Print the first line of the data below and every one after it, through the line containing "Ta6AgAu (P4/mmm), relaxed in PBEsol", exactly as written.

[Stored data]
******
Relaxed structures: Ta6AgAu

In Ta6AgAu, every Ag atom was replaced by Cu, Zn, Pd or Hg. Each began in the structure of Ta6AgAu, and the atoms and the lattice relaxed within its symmetry.

Ta6AgAu (P4/mmm), relaxed in r2SCAN (VASP):
{"group": "P4/mmm", "cell": {"a": 3.366, "c": 25.175}, "sites": [["Ag", "2g", 0, 0, 0.1255], ["Au", "2g", 0, 0, 0.3755], ["Ta", "1a", 0, 0, 0], ["Ta", "1b", 0, 0, 0.5], ["Ta", "2g", 0, 0, 0.2507], ["Ta", "2h", 0.5, 0.5, 0.0599], ["Ta", "2h", 0.5, 0.5, 0.1909], ["Ta", "2h", 0.5, 0.5, 0.3113], ["Ta", "2h", 0.5, 0.5, 0.4395]]}

Ta6AgAu (P4/mmm), relaxed in PBEsol (VASP):
{"group": "P4/mmm", "cell": {"a": 3.35, "c": 24.867}, "sites": [["Ag", "2g", 0, 0, 0.1254], ["Au", "2g", 0, 0, 0.3754], ["Ta", "1a", 0, 0, 0], ["Ta", "1b", 0, 0, 0.5], ["Ta", "2g", 0, 0, 0.2505], ["Ta", "2h", 0.5, 0.5, 0.0602], ["Ta", "2h", 0.5, 0.5, 0.1905], ["Ta", "2h", 0.5, 0.5, 0.3113], ["Ta", "2h", 0.5, 0.5, 0.4393]]}

Ta6CuAu (P4/mmm), relaxed in PBEsol (VASP):
{"group": "P4/mmm", "cell": {"a": 3.325, "c": 24.345}, "sites": [["Au", "2g", 0, 0, 0.3712], ["Cu", "2g", 0, 0, 0.1214], ["Ta", "1a", 0, 0, 0], ["Ta", "1b", 0, 0, 0.5], ["Ta", "2g", 0, 0, 0.2429], ["Ta", "2h", 0.5, 0.5, 0.0628], ["Ta", "2h", 0.5, 0.5, 0.1802], ["Ta", "2h", 0.5, 0.5, 0.3048], ["Ta", "2h", 0.5, 0.5, 0.4379]]}

Ta6ZnAu (P4/mmm), relaxed in PBEsol (VASP):
{"group": "P4/mmm", "cell": {"a": 3.345, "c": 24.374}, "sites": [["Au", "2g", 0, 0, 0.3723], ["Ta", "1a", 0, 0, 0], ["Ta", "1b", 0, 0, 0.5], ["Ta", "2g", 0, 0, 0.245], ["Ta", "2h", 0.5, 0.5, 0.0625], ["Ta", "2h", 0.5, 0.5, 0.1828], ["Ta", "2h", 0.5, 0.5, 0.3069], ["Ta", "2h", 0.5, 0.5, 0.4384], ["Zn", "2g", 0, 0, 0.1225]]}

Ta6PdAu (P4/mmm), relaxed in PBEsol (VASP):
{"group": "P4/mmm", "cell": {"a": 3.323, "c": 24.889}, "sites": [["Au", "2g", 0, 0, 0.3742], ["Pd", "2g", 0, 0, 0.1242], ["Ta", "1a", 0, 0, 0], ["Ta", "1b", 0, 0, 0.5], ["Ta", "2g", 0, 0, 0.2484], ["Ta", "2h", 0.5, 0.5, 0.0615], ["Ta", "2h", 0.5, 0.5, 0.1867], ["Ta", "2h", 0.5, 0.5, 0.3092], ["Ta", "2h", 0.5, 0.5, 0.4391]]}

Ta6HgAu (P4/mmm), relaxed in PBEsol (VASP):
{"group": "P4/mmm", "cell": {"a": 3.373, "c": 24.997}, "sites": [["Au", "2g", 0, 0, 0.3771], ["Hg", "2g", 0, 0, 0.1271], ["Ta", "1a", 0, 0, 0], ["Ta", "1b", 0, 0, 0.5], ["Ta", "2g", 0, 0, 0.2539], ["Ta", "2h", 0.5, 0.5, 0.0592], ["Ta", "2h", 0.5, 0.5, 0.1951], ["Ta", "2h", 0.5, 0.5, 0.3143], ["Ta", "2h", 0.5, 0.5, 0.44]]}

Ta6CuAu (P4/mmm), held on the lattice of Ta6AgAu, relaxed in r2SCAN (VASP):
{"group": "P4/mmm", "cell": {"a": 3.366, "c": 25.176}, "sites": [["Au", "2g", 0, 0, 0.3713], ["Cu", "2g", 0, 0, 0.1214], ["Ta", "1a", 0, 0, 0], ["Ta", "1b", 0, 0, 0.5], ["Ta", "2g", 0, 0, 0.2429], ["Ta", "2h", 0.5, 0.5, 0.0622], ["Ta", "2h", 0.5, 0.5, 0.1807], ["Ta", "2h", 0.5, 0.5, 0.3041], ["Ta", "2h", 0.5, 0.5, 0.4385]]}

Ta6CuAu (P4/mmm), held on the lattice of Ta6AgAu, relaxed in PBEsol (VASP):
{"group": "P4/mmm", "cell": {"a": 3.35, "c": 24.867}, "sites": [["Au", "2g", 0, 0, 0.3713], ["Cu", "2g", 0, 0, 0.1214], ["Ta", "1a", 0, 0, 0], ["Ta", "1b", 0, 0, 0.5], ["Ta", "2g", 0, 0, 0.2429], ["Ta", "2h", 0.5, 0.5, 0.0624], ["Ta", "2h", 0.5, 0.5, 0.1806], ["Ta", "2h", 0.5, 0.5, 0.3043], ["Ta", "2h", 0.5, 0.5, 0.4384]]}
Relaxed structures: Co5Ni3SiGe3

In Co5Ni3SiGe3, every Ni atom was replaced by Pd or Pt. Each began in the structure of Co5Ni3SiGe3, and the atoms and the lattice relaxed within its symmetry.

Co5Pd3SiGe3 (P3m1), held on the lattice of Co5Ni3SiGe3, spin-polarized, relaxed in PBEsol (VASP):
{"group": "P3m1", "cell": {"a": 3.928, "c": 9.919}, "sites": [["Co", "1a", 0, 0, 0.1109], ["Co", "1a", 0, 0, 0.6363], ["Co", "1b", "1/3", "2/3", 0.5131], ["Co", "1b", "1/3", "2/3", 0.7451], ["Co", "1c", "2/3", "1/3", 0.8659], ["Ge", "1a", 0, 0, 0.4037], ["Ge", "1c", "2/3", "1/3", 0.1142], ["Ge", "1c", "2/3", "1/3", 0.6341], ["Pd", "1b", "1/3", "2/3", 0.2464], ["Pd", "1b", "1/3", "2/3", 0.986], ["Pd", "1c", "2/3", "1/3", 0.3771], ["Si", "1a", 0, 0, 0.8674]]}

Relaxed structures: LiYS2

In LiYS2, every Li atom was replaced by Na or Cs. Each began in the structure of LiYS2, and the atoms and the lattice relaxed within its symmetry.

LiYS2 (R-3m), relaxed in r2SCAN (VASP):
{"group": "R-3m", "cell": {"a": 3.904, "c": 18.475}, "sites": [["Li", "3a", 0, 0, 0], ["S", "6c", 0, 0, 0.2502], ["Y", "3b", 0, 0, 0.5]]}

LiYS2 (R-3m), relaxed in vdW-DF3-opt2 (Quantum ESPRESSO):
{"group": "R-3m", "cell": {"a": 3.88, "c": 18.304}, "sites": [["Li", "3a", 0, 0, 0], ["S", "6c", 0, 0, 0.2511], ["Y", "3b", 0, 0, 0.5]]}

CsYS2 (R-3m), relaxed in LDA (VASP):
{"group": "R-3m", "cell": {"a": 3.994, "c": 23.566}, "sites": [["Cs", "3a", 0, 0, 0], ["S", "6c", 0, 0, 0.2283], ["Y", "3b", 0, 0, 0.5]]}

CsYS2 (R-3m), relaxed in vdW-DF3-opt2 (Quantum ESPRESSO):
{"group": "R-3m", "cell": {"a": 4.051, "c": 23.93}, "sites": [["Cs", "3a", 0, 0, 0], ["S", "6c", 0, 0, 0.228], ["Y", "3b", 0, 0, 0.5]]}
******
Result>
Relaxed structures: Ta6AgAu

In Ta6AgAu, every Ag atom was replaced by Cu, Zn, Pd or Hg. Each began in the structure of Ta6AgAu, and the atoms and the lattice relaxed within its symmetry.

Ta6AgAu (P4/mmm), relaxed in r2SCAN (VASP):
{"group": "P4/mmm", "cell": {"a": 3.366, "c": 25.175}, "sites": [["Ag", "2g", 0, 0, 0.1255], ["Au", "2g", 0, 0, 0.3755], ["Ta", "1a", 0, 0, 0], ["Ta", "1b", 0, 0, 0.5], ["Ta", "2g", 0, 0, 0.2507], ["Ta", "2h", 0.5, 0.5, 0.0599], ["Ta", "2h", 0.5, 0.5, 0.1909], ["Ta", "2h", 0.5, 0.5, 0.3113], ["Ta", "2h", 0.5, 0.5, 0.4395]]}

Ta6AgAu (P4/mmm), relaxed in PBEsol (VASP):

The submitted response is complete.